What you need to do → Copy each line of the records below that has "near" in it.

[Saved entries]
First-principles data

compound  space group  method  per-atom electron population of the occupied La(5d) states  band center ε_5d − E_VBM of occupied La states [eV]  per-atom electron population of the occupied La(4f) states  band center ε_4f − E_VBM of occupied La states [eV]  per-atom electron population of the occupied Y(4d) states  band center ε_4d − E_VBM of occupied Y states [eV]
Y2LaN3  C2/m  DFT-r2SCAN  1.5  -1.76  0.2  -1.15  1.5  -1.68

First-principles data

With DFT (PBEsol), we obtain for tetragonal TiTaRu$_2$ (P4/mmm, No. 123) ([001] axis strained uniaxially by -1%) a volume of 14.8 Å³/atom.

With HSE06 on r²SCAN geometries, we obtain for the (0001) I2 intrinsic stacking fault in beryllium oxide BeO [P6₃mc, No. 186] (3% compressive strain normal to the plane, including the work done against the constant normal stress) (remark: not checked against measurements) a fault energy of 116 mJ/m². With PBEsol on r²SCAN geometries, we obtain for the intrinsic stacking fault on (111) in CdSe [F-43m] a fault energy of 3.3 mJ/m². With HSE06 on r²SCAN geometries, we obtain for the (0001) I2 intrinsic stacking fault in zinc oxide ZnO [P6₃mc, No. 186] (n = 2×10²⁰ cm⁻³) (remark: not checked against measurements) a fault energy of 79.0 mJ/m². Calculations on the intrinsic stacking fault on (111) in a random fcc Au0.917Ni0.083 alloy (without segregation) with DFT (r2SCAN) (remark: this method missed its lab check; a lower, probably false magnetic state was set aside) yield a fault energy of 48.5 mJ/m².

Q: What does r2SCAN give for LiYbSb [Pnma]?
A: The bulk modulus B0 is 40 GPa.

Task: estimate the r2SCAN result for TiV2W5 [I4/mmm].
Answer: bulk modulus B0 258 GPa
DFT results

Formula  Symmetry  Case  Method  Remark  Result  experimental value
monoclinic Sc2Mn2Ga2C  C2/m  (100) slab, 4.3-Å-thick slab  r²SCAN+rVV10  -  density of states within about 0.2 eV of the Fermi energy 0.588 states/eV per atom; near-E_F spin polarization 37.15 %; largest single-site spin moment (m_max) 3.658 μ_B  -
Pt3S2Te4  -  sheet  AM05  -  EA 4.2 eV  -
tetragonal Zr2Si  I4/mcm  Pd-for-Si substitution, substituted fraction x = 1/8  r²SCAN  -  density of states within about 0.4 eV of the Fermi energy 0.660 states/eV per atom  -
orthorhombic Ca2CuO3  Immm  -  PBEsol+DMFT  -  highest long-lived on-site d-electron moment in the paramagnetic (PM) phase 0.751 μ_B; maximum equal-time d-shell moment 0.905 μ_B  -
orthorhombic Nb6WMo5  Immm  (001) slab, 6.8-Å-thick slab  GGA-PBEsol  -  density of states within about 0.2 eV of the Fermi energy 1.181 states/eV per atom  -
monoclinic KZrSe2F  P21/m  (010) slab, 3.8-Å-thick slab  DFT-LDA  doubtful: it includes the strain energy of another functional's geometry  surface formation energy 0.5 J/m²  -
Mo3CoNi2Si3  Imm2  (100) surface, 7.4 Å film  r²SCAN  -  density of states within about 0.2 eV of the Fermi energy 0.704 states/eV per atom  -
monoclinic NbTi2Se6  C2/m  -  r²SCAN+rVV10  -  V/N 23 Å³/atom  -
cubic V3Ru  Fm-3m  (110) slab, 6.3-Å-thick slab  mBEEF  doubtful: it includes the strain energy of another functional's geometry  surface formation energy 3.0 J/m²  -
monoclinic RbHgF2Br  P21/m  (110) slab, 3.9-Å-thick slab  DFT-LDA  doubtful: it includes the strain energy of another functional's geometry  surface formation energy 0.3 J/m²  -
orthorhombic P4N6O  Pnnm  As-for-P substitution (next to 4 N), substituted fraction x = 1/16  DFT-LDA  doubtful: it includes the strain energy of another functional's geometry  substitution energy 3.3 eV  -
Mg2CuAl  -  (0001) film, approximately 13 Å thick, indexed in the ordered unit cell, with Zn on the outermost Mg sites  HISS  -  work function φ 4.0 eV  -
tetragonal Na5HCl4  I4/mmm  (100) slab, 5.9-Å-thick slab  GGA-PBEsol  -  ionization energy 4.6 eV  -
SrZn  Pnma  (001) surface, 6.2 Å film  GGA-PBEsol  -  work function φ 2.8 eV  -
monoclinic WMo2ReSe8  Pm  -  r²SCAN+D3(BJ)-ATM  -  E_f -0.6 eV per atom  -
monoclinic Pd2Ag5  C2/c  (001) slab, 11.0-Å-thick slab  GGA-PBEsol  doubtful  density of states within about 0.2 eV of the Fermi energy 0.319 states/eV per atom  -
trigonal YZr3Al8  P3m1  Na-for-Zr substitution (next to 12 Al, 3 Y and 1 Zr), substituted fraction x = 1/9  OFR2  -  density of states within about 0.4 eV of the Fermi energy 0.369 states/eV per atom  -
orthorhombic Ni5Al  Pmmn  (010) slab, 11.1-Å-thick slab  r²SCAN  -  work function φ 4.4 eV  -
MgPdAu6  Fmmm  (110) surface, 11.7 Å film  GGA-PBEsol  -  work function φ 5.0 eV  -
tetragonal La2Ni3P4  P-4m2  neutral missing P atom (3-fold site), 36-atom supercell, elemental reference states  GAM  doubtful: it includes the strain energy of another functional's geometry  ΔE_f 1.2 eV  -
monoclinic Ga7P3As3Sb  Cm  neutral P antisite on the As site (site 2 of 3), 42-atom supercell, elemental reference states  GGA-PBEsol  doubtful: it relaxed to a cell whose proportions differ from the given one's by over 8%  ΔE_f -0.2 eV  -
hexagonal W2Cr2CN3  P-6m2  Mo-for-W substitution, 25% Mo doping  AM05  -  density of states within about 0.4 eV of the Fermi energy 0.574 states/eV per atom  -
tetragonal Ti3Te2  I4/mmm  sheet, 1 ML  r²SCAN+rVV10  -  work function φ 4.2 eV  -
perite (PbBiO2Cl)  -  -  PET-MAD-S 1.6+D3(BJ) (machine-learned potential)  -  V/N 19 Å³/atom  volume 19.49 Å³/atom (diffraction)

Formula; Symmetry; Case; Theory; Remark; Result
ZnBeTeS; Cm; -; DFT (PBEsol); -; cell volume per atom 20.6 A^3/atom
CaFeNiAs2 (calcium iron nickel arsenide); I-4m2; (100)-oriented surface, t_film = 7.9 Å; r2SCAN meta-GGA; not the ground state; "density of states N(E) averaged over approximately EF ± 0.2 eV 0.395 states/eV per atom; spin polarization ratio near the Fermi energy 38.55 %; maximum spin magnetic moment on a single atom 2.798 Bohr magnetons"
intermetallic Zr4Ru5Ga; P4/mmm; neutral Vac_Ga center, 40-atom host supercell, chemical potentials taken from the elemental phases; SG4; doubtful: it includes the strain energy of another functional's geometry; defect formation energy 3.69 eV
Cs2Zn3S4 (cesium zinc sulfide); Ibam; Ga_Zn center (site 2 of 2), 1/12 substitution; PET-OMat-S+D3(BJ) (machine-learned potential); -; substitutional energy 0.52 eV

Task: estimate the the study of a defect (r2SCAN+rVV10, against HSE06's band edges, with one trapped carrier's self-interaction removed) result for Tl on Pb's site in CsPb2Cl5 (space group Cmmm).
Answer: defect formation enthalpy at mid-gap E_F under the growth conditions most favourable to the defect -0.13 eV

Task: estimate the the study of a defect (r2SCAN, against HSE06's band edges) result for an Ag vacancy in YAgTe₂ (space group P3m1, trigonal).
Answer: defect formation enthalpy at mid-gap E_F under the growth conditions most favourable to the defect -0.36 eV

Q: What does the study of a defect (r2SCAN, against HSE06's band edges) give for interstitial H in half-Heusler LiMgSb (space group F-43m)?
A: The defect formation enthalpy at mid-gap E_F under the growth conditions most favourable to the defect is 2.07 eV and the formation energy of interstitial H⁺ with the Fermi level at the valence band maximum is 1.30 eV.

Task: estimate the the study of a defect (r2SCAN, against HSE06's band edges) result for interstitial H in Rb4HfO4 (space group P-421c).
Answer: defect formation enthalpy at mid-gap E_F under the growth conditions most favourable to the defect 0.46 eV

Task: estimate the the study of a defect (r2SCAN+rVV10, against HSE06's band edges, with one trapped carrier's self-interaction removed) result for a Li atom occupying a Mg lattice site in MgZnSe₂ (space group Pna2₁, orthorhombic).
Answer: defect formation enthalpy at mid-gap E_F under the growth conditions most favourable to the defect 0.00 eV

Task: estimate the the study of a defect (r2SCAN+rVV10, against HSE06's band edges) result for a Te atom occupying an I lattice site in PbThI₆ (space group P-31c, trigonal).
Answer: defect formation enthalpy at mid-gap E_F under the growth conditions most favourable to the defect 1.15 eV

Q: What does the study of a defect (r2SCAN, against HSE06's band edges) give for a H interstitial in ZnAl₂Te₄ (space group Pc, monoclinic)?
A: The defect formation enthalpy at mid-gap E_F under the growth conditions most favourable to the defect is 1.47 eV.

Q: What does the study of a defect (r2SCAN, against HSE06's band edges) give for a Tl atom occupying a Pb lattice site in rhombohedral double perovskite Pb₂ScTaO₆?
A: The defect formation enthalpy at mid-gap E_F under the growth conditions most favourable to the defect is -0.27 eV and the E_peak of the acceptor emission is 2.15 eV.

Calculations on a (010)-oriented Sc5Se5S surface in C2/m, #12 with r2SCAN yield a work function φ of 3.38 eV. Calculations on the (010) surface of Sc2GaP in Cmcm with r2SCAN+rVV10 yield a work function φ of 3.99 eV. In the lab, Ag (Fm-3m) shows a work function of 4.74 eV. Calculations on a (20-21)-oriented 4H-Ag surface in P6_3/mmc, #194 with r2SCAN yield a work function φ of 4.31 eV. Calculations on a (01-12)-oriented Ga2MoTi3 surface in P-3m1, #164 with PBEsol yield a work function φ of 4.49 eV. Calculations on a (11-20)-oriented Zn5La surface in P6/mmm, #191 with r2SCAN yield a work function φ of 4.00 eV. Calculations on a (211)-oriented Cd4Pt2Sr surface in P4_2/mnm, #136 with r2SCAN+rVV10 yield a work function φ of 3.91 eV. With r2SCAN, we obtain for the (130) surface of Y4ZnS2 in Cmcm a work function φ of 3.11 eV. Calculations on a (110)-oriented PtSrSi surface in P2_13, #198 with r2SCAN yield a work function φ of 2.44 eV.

Response to the exercise →
monoclinic Sc2Mn2Ga2C  C2/m  (100) slab, 4.3-Å-thick slab  r²SCAN+rVV10  -  density of states within about 0.2 eV of the Fermi energy 0.588 states/eV per atom; near-E_F spin polarization 37.15 %; largest single-site spin moment (m_max) 3.658 μ_B  -
CaFeNiAs2 (calcium iron nickel arsenide); I-4m2; (100)-oriented surface, t_film = 7.9 Å; r2SCAN meta-GGA; not the ground state; "density of states N(E) averaged over approximately EF ± 0.2 eV 0.395 states/eV per atom; spin polarization ratio near the Fermi energy 38.55 %; maximum spin magnetic moment on a single atom 2.798 Bohr magnetons"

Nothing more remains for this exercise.